Work instructions ▸ Transcribe the listing from its top line through the line with "r2SCAN+rVV10 predicts that PbY3Bi4Te12". Keep it exact, both ends included, and add nothing.

----------------------------------------

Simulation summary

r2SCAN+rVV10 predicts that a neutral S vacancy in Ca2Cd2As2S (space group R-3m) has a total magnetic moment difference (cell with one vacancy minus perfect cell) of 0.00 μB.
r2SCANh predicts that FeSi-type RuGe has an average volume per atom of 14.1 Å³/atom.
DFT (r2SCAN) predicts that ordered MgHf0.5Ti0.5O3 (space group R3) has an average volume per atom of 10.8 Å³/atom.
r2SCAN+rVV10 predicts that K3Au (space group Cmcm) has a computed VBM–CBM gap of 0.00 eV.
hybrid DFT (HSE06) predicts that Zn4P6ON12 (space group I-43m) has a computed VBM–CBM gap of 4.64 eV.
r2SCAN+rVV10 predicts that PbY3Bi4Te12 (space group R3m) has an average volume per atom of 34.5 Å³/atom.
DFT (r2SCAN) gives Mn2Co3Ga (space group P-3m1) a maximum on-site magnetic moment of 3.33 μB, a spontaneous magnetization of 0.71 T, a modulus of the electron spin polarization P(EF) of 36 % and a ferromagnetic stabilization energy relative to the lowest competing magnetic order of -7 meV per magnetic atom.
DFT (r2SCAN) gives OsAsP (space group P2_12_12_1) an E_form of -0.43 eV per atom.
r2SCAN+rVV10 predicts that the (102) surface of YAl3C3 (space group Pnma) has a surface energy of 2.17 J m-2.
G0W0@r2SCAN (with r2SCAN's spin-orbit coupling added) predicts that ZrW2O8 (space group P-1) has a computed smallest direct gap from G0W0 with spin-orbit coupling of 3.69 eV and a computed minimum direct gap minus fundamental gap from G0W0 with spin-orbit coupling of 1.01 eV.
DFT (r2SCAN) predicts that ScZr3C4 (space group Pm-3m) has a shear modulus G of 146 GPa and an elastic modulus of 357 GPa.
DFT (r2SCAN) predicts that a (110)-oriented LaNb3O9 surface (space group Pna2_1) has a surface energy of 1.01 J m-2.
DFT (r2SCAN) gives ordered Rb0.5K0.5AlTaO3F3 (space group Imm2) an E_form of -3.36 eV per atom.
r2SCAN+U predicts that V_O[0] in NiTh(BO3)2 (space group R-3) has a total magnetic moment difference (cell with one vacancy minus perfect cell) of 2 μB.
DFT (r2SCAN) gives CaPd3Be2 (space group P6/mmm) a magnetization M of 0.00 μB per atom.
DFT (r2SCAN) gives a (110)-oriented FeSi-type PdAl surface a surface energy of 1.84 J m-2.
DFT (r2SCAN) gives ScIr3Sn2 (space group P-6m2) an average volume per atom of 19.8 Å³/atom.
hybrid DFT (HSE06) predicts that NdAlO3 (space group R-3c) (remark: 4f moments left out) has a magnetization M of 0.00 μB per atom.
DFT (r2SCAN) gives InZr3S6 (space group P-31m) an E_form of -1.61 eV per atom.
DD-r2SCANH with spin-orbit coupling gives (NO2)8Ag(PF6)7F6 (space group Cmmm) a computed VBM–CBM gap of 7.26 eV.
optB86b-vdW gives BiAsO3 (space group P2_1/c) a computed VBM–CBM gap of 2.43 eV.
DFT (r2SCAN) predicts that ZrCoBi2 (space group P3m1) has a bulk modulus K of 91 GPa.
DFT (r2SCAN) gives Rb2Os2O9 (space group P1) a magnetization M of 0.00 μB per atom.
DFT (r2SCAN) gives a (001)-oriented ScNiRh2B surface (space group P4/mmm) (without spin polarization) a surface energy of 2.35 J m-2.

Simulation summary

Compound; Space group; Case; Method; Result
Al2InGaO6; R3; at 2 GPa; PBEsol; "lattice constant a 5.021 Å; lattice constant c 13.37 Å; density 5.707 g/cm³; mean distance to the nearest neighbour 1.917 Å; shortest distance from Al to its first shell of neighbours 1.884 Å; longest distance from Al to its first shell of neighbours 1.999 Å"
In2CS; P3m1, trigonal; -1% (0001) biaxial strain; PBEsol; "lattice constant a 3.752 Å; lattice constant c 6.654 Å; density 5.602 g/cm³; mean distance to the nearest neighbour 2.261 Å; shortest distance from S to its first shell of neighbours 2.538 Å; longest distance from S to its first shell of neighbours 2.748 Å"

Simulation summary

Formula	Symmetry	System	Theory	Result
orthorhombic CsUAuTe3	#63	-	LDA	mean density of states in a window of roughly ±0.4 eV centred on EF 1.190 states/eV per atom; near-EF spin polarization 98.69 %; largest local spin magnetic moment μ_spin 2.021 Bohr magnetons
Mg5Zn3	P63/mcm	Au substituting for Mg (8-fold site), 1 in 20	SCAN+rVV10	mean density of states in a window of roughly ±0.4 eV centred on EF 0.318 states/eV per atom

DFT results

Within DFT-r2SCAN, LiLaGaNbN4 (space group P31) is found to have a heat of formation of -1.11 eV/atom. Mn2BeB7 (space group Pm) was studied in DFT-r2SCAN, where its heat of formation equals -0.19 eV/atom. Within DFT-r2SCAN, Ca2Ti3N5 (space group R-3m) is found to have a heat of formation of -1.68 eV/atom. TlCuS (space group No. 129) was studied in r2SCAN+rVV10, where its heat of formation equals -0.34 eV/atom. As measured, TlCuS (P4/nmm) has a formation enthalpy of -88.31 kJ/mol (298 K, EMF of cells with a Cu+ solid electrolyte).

----------------------------------------

Written reply ▸
Simulation summary

r2SCAN+rVV10 predicts that a neutral S vacancy in Ca2Cd2As2S (space group R-3m) has a total magnetic moment difference (cell with one vacancy minus perfect cell) of 0.00 μB.
r2SCANh predicts that FeSi-type RuGe has an average volume per atom of 14.1 Å³/atom.
DFT (r2SCAN) predicts that ordered MgHf0.5Ti0.5O3 (space group R3) has an average volume per atom of 10.8 Å³/atom.
r2SCAN+rVV10 predicts that K3Au (space group Cmcm) has a computed VBM–CBM gap of 0.00 eV.
hybrid DFT (HSE06) predicts that Zn4P6ON12 (space group I-43m) has a computed VBM–CBM gap of 4.64 eV.
r2SCAN+rVV10 predicts that PbY3Bi4Te12 (space group R3m) has an average volume per atom of 34.5 Å³/atom.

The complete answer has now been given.